» **Text for analysis**

That's awesome. That's gotta be really exciting to, uh, watch and to see and to know that you've changed a lot of different things.

That's my legacy, bro. And so getting to live it. I know a lot of people concern themselves with leaving a legacy, but like I'm 43. I heard a thing the other day. Some people love Dave Ramsey. Some people hate him. I like a lot of what he says and does. I've been a guy who wasn't scared of debt my whole life. So I'm 43. I'm like, bro, I want to listen to Dave Ramsey. I don't want no more damn bills. I'm done with bills. But anyway, he was interviewing a guy named I think Graham McDowell. I don't know. Maybe not. That might be a famous actor. But long story short, the dude said, you make real money after you're 50. He said, if you've been trying things in your 30s and 40s and stuff almost worked and didn't work, and when you 48, you tried a bunch of shit and it didn't work, you're good. When you're 50, man, you're not getting any younger. You're probably not gonna get a whole lot smarter. You're probably as smart as you'll be at 50. You still feel as good as hopefully when you're 43, take care of your body. And so that's where I'm at, man. I got a lot of time left. I want to build something that my kids can take over and that legacy mindset of knowing that I'm just getting started. I could have. I could have fell flat on my face in 21 and said I don't have it in me to start over, but. I started from the bottom again and. Built it up for that legacy mentality.

Nice. What are you excited for in 2025?

» **Things to do**
1 - Decide whether each statement agrees with the interview on legacy, answering yes or no and quoting the deciding words exactly. (a) The speaker who is 43 has been scared of debt all along. (b) That speaker wants to build something the speaker's kids can take over. (c) Everyone loves Dave Ramsey, according to that speaker.
2 - Using the interview on legacy, give a short answer to each of these.
(a) After what age do you make real money, according to the man Dave Ramsey was interviewing?
(b) In what year could the speaker have fallen flat, as the words "fell flat on my face in" put it?
(c) Which year does the last question ask about?

» **Supplied material**
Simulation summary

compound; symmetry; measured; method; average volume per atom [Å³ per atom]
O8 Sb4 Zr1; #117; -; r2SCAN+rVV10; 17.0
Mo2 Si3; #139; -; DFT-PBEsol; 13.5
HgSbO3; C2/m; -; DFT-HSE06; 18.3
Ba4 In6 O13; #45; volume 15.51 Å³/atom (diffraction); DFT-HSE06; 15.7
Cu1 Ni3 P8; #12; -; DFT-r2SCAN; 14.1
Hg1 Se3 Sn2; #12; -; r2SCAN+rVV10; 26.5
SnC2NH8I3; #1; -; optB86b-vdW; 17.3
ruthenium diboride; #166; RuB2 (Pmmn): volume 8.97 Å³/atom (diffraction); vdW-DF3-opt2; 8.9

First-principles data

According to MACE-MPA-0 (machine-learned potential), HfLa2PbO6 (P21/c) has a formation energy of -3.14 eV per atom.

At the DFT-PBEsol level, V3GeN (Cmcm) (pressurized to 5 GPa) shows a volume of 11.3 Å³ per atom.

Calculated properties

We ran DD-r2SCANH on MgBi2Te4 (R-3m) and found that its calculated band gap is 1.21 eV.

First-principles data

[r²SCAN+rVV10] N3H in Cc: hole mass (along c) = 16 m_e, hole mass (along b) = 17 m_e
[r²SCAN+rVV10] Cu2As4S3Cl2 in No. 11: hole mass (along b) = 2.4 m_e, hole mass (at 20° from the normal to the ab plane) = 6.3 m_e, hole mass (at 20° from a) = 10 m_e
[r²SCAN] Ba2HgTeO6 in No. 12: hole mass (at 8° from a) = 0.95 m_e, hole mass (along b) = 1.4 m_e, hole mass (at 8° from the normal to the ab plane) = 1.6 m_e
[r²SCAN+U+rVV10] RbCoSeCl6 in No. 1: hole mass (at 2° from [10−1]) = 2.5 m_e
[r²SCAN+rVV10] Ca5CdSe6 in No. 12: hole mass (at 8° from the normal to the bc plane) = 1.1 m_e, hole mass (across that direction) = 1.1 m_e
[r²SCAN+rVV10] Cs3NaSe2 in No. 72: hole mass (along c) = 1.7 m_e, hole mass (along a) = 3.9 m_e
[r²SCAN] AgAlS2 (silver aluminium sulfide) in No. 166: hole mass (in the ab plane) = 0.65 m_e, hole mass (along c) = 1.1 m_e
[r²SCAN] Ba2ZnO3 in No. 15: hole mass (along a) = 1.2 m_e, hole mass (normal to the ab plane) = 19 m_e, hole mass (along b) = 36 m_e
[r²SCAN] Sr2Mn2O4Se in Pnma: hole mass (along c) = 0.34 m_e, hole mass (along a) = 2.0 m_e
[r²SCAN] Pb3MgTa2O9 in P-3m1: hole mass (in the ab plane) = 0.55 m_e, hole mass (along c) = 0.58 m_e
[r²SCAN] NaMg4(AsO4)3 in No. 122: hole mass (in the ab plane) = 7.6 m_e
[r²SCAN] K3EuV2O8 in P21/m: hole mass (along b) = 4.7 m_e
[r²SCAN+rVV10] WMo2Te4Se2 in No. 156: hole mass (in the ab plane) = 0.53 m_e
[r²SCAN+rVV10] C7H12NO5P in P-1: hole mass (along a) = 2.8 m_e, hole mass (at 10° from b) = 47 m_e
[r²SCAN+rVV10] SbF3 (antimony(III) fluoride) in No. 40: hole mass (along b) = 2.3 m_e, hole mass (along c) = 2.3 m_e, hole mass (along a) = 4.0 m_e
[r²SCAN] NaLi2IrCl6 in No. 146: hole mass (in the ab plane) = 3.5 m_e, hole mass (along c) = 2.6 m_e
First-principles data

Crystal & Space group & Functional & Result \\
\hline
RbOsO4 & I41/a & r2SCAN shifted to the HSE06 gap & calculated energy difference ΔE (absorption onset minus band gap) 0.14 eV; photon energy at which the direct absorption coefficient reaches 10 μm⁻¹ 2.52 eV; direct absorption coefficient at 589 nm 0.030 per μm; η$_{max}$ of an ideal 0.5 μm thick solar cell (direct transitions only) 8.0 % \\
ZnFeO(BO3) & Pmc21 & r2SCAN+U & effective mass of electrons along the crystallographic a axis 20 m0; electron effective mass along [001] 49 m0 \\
---
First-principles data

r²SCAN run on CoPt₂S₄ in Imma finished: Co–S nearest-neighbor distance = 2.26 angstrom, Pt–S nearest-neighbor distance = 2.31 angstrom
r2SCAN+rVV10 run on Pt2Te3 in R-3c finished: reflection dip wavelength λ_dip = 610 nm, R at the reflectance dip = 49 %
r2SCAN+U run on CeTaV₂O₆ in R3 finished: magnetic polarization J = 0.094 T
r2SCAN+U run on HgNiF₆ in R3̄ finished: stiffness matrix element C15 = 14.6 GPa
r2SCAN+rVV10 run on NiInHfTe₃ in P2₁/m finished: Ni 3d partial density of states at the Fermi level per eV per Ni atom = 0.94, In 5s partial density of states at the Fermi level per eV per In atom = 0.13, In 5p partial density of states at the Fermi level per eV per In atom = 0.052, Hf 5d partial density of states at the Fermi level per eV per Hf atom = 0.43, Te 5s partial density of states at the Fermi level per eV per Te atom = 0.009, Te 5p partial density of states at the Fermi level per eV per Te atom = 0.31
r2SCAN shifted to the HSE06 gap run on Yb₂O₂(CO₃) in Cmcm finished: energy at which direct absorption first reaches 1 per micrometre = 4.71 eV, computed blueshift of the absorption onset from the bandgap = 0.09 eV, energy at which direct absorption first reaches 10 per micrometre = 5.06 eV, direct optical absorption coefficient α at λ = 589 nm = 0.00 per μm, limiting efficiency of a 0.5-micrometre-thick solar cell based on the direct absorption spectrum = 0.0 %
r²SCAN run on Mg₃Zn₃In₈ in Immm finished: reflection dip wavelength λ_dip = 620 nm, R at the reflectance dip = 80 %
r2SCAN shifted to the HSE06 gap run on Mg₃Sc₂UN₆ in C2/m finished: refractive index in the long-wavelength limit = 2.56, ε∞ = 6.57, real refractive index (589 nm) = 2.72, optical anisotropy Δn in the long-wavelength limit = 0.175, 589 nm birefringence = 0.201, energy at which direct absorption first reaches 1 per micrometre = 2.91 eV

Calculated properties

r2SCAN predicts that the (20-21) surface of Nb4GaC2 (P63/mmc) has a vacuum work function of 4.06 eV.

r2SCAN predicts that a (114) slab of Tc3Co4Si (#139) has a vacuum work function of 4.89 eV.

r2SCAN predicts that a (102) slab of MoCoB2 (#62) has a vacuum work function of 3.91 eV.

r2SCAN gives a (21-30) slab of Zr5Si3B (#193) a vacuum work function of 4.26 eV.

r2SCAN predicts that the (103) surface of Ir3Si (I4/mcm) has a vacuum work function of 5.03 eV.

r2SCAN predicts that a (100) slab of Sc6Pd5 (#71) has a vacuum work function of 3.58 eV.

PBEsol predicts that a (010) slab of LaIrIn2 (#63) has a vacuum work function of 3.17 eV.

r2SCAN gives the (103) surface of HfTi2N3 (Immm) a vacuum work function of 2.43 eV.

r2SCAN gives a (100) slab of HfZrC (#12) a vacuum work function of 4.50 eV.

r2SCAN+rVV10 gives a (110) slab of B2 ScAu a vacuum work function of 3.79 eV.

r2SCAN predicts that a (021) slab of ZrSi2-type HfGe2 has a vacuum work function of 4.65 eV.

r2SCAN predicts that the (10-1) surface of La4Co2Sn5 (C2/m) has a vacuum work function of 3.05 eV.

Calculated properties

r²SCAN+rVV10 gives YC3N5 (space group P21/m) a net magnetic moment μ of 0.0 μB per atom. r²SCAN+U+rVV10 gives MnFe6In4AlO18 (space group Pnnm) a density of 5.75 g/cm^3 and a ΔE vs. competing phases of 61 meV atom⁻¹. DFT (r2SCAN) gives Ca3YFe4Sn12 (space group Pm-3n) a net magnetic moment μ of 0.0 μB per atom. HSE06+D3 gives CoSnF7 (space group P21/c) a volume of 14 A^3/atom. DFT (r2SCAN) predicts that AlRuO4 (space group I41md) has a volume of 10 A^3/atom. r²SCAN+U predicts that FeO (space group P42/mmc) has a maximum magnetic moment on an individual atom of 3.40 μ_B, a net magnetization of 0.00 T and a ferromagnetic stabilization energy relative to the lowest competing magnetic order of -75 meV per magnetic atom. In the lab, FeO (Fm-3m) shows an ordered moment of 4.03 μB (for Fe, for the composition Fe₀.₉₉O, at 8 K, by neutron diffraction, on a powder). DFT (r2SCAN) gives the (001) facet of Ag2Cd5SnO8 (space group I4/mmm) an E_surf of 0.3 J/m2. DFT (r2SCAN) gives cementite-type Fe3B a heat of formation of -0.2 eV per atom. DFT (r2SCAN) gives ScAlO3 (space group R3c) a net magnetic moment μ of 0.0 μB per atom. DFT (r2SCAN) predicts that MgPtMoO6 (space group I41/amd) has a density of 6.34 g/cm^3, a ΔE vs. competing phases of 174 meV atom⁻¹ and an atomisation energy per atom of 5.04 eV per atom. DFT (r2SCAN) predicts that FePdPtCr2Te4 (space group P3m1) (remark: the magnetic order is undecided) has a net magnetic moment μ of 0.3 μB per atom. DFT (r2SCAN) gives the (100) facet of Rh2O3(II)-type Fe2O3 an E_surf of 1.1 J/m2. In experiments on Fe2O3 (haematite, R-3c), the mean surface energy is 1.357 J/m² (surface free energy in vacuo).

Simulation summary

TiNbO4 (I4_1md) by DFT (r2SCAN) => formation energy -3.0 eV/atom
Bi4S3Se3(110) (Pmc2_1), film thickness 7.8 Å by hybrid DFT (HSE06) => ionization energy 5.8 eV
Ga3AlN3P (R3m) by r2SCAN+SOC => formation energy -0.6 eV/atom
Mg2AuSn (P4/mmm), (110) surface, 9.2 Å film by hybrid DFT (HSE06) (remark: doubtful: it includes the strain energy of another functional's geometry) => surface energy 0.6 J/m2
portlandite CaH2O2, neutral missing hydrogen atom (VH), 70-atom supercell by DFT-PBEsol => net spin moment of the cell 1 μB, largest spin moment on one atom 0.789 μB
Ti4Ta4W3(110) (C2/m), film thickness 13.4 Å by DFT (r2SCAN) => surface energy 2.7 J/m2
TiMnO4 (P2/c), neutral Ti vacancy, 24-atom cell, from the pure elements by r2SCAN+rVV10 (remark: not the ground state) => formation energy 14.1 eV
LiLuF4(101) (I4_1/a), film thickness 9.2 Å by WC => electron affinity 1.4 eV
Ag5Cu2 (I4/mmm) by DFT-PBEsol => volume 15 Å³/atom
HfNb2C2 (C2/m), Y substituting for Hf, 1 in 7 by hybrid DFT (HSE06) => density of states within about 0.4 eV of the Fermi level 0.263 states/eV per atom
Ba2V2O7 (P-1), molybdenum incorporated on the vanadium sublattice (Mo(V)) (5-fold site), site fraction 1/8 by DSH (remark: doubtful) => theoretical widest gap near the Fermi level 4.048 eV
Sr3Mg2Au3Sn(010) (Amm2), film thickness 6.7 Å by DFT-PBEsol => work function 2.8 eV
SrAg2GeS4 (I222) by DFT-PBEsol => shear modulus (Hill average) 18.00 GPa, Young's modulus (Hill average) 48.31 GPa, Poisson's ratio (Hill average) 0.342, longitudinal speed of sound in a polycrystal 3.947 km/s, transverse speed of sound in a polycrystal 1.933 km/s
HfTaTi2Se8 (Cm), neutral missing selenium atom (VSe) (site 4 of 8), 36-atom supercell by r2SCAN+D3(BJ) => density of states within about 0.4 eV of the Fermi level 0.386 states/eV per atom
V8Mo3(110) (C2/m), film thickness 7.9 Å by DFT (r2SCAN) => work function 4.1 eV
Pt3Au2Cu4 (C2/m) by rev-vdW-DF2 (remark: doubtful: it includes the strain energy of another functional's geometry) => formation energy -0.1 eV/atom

» **Solutions per task**
1 -
(a) No: "I've been a guy who wasn't scared of debt my whole life."
(b) Yes: "I want to build something that my kids can take over"
(c) No: "Some people love Dave Ramsey. Some people hate him."

2 -
(a) 50
(b) 21
(c) 2025